Ample Hills is a quality-bound hardback with thick, sturdy pages meaning it will stand up to some abuse in your kitchen and won't fall to pieces if you dribble a little ice cream base on the pages in the cooking process. You get the backstory on the Ample Hills creamery, essential information on what ingredients and equipment to use in the ice cream making process, and way too much cutesy extra material in the way of the Ample Hills ice cream characters (a cow, pig, and chicken).

I love the wide range of recipes provided. They start with the basics in the first chapter (vanilla, chocolate, strawberry, etc). and range into more specialty flavors as the book progresses (eggnog, salted crack caramel, the Elvis impersonator).
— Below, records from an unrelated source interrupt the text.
DFT-PBE gives rhombohedral NiPtHf2Ge2(11-20) surface [R3m] (4.2-Å-thick slab) (remark: doubtful: it includes the strain energy of another functional's geometry) a specific surface energy of 1.8 J/m^2. MACE-MPA-0 (machine-learned potential) predicts that orthorhombic ordered Mg0.25Cd0.75O(010) surface [Amm2] (13.0-Å-thick slab) has a specific surface energy of 0.7 J/m^2. PET-OMAD-S (machine-learned potential) predicts that rhombohedral ordered AlP0.5As0.25Sb0.25(11-20) surface [R3m] (4.0-Å-thick slab) has a specific surface energy of 0.7 J/m^2. DFT-PBE gives orthorhombic ordered Sn0.5Ge0.5O2(010) surface [Cmmm] (6.6-Å-thick slab) a specific surface energy of 0.8 J/m^2. EAM (force field) gives δ-Ni2Al3(0001) surface (4.9-Å-thick slab) a specific surface energy of 1.4 J/m^2. DFT-PBEsol gives trigonal Ga2NAs(11-20) surface [P3m1] (5.4-Å-thick slab) a specific surface energy of 0.4 J/m^2. PBE+D3(BJ) gives orthorhombic ordered Ga0.5Al0.5N(100) surface [Pmn2_1] (4.7-Å-thick slab) (remark: doubtful: it includes the strain energy of another functional's geometry) a specific surface energy of 2.5 J/m^2. RPBE predicts that hexagonal ordered Mg0.75Cd0.25(0001) surface [P6_3/mmc] (10.2-Å-thick slab) has a specific surface energy of 0.6 J/m^2.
DFT results

According to r2SCAN+SOC, SnIn2LiSr in I4mm, tetragonal has a volume of 26.6 Å³ per atom.
At the PBEsol level, HfAuGa in F-43m shows a volume of 19.7 Å³ per atom.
Computed values

crystal & space group & case & theory & remark & result & lab value \\
\hline
K$_2$H$_2$FeOF$_5$ & C2/c & Cs at the K position (CsK), substituted fraction x = 1/8 & DFT (r2SCAN) & - & substitution energy E$_{sub}$ 0.14 eV & - \\
BaAgBi & P$\bar{6}$m2 & neutral Kr at an interstitial site ($\mathrm{Kr_{i}}$), 24-atom simulation cell & r2SCAN+SOC & - & DOS near E$_F$ (about ±0.4 eV) 0.207 states/eV per atom & - \\
MnFe$_3$PtPd & Pmm2 & (110) face, d$_{slab}$ = 8.5 Å & DFT (PBEsol) & doubtful & theoretical band gap 0.00 eV & - \\
Zr2PtPdGa2 & Amm2 & - & SG4 & - & DOS near E$_F$ (about ±0.4 eV) 0.605 states/eV per atom & - \\
MgAg$_2$GeTe$_4$ & I$\bar{4}$2m & (100) face, d$_{slab}$ = 9.5 Å & WC & doubtful: it includes the strain energy of another functional's geometry & surface energy σ 0.61 J m-2 & - \\
selenium dioxide & Pmc2$_1$ & Bi at the Se position (BiSe) (site 2 of 2), substituted fraction x = 1/8 & HSE06+D3(BJ) & - & theoretical energy gap between occupied and unoccupied states 2.196 eV; total spin moment m$_s$ of the cell 1 μ_B; largest on-site spin moment 0.683 μ_B & - \\
calcium fluoride & Fm$\bar{3}$m & (311) face, d$_{slab}$ = 8.2 Å & hybrid DFT (HSE06) & - & theoretical minimum direct band gap 7.273 eV & bulk CaF2 (fluorite, Fm-3m): smallest direct gap 11.7 eV (single crystal, Γ15-Γ1 interband transition, above exciton peak, reflection spectra) \\
LaZr$_2$Sn & Cmcm & (001) face, d$_{slab}$ = 4.4 Å & DFT (PBEsol) & - & theoretical band gap 0.00 eV & - \\
Ir2Pt & P-3m1 & (0001) surface, 6.7 Å film & hybrid DFT (HSE06) & - & DOS near E$_F$ (about ±0.2 eV) 1.112 states/eV per atom & - \\
MgPd2Cu & I4/mmm & Pt substituting for Pd (site 1 of 2), 1 in 16 & DFT (r2SCAN) & - & substitution energy E$_{sub}$ -0.22 eV & - \\
Sn2PtSe6 & P-31m & - & vdW-DF2 & doubtful: it includes the strain energy of another functional's geometry & E$_f$ -0.21 eV atom⁻¹ & - \\
Mg$_5$CuO$_6$ & C2/m & Ag at the Cu position (AgCu), substituted fraction x = 1/4 & HISS & doubtful & theoretical largest E$_g$ near the Fermi energy 3.018 eV & - \\
Ru2NiGeSi2 & P4/mmm & (110) surface, 8.4 Å film & DFT (PBEsol) & - & surface energy σ 1.31 J m-2 & - \\
GdTlSe2 & R-3m & (11-20) surface, 6.2 Å film & DFT (r2SCAN) & - & ionization potential (IP) 4.21 eV & - \\
Hf$_3$WC$_4$ & C2/m & - & r2SCAN+SOC & - & DOS near E$_F$ (about ±0.4 eV) 0.203 states/eV per atom & - \\
scheelite-type zirconium silicate & - & Be at the Si position (BeSi), substituted fraction x = 1/4 & DFT (PBEsol) & - & total spin moment m$_s$ of the cell 2 μ_B; largest on-site spin moment 0.285 μ_B & - \\
Fe$_2$Co$_2$Ni & I4mm & - & CHGNet 0.3.0 (machine-learned potential) & doubtful: it relaxed to a cell whose proportions differ from the given one's by over 8% & average volume per atom 11.0 Å^3/atom & - \\
TaSn2S2Se4 & C2/m & - & r2SCAN+D3(BJ) & - & DOS near E$_F$ (about ±0.2 eV) 0.183 states/eV per atom & - \\
Cu4Te2S & P21/m & - & vdW-DF-cx & - & DOS near E$_F$ (about ±0.4 eV) 0.477 states/eV per atom & - \\
Ba$_2$Ti$_5$O$_9$ & P4/mmm & neutral Ti vacancy (VTi) (6-fold site), vs. pure elements, 32 atoms/cell & r2SCAN+D3(BJ)-ATM & - & energy of formation 8.12 eV & - \\
Ba$_2$SnBiO$_6$ & Fm$\bar{3}$m & Fe at the Bi position (FeBi), substituted fraction x = 1/4 & hybrid DFT (HSE06) & doubtful & substitution energy E$_{sub}$ -1.86 eV & - \\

The final chapter even gives you extras (how to make ice cream cones, hot fudge, salted butter caramel sauce, etc.) and then follows up with a resources section that will tell you where to find all natural bubble gum and all natural flavoring for your ice cream.

I have made two recipes: sweet as honey and no more monkeys jumping on the bed. Both utilize the base flavor "Walt's dream" which is a basic sweet cream ice cream. Sweet as Honey adds honeycomb candy which is quite easy to make on your stovetop. I found the flavor of the honeycomb candy to be over the top cloying. Use a small quantity in your ice cream and add more if desired. It did eventually dissolve down in the ice cream and provide a flavor ridiculously close to pure sweet honey during the eating. No more monkey's jumping on the bed involved making monkey bread out of canned biscuits and adding them to a cream cheese and vanilla flavored Walt's Dream. My family agreed this was the better of the two ice creams but still found it wanting something more.

These are solid recipes that work, but I think it is important to say that I do not find that the use of organic cane sugar adds much to the flavor of the ice creams. I am in favor of using organic products as much as possible, of course, but a side by side taste test of homemade ice cream made with organic versus standard sugar revealed little difference. I much prefer Jeni Britton Bauer's books on ice cream which yield exotic, multi-layered, tantalizing flavors. As someone else has stated, this is the book best used for cooking for children and children at heart. A true gourmet should turn elsewhere.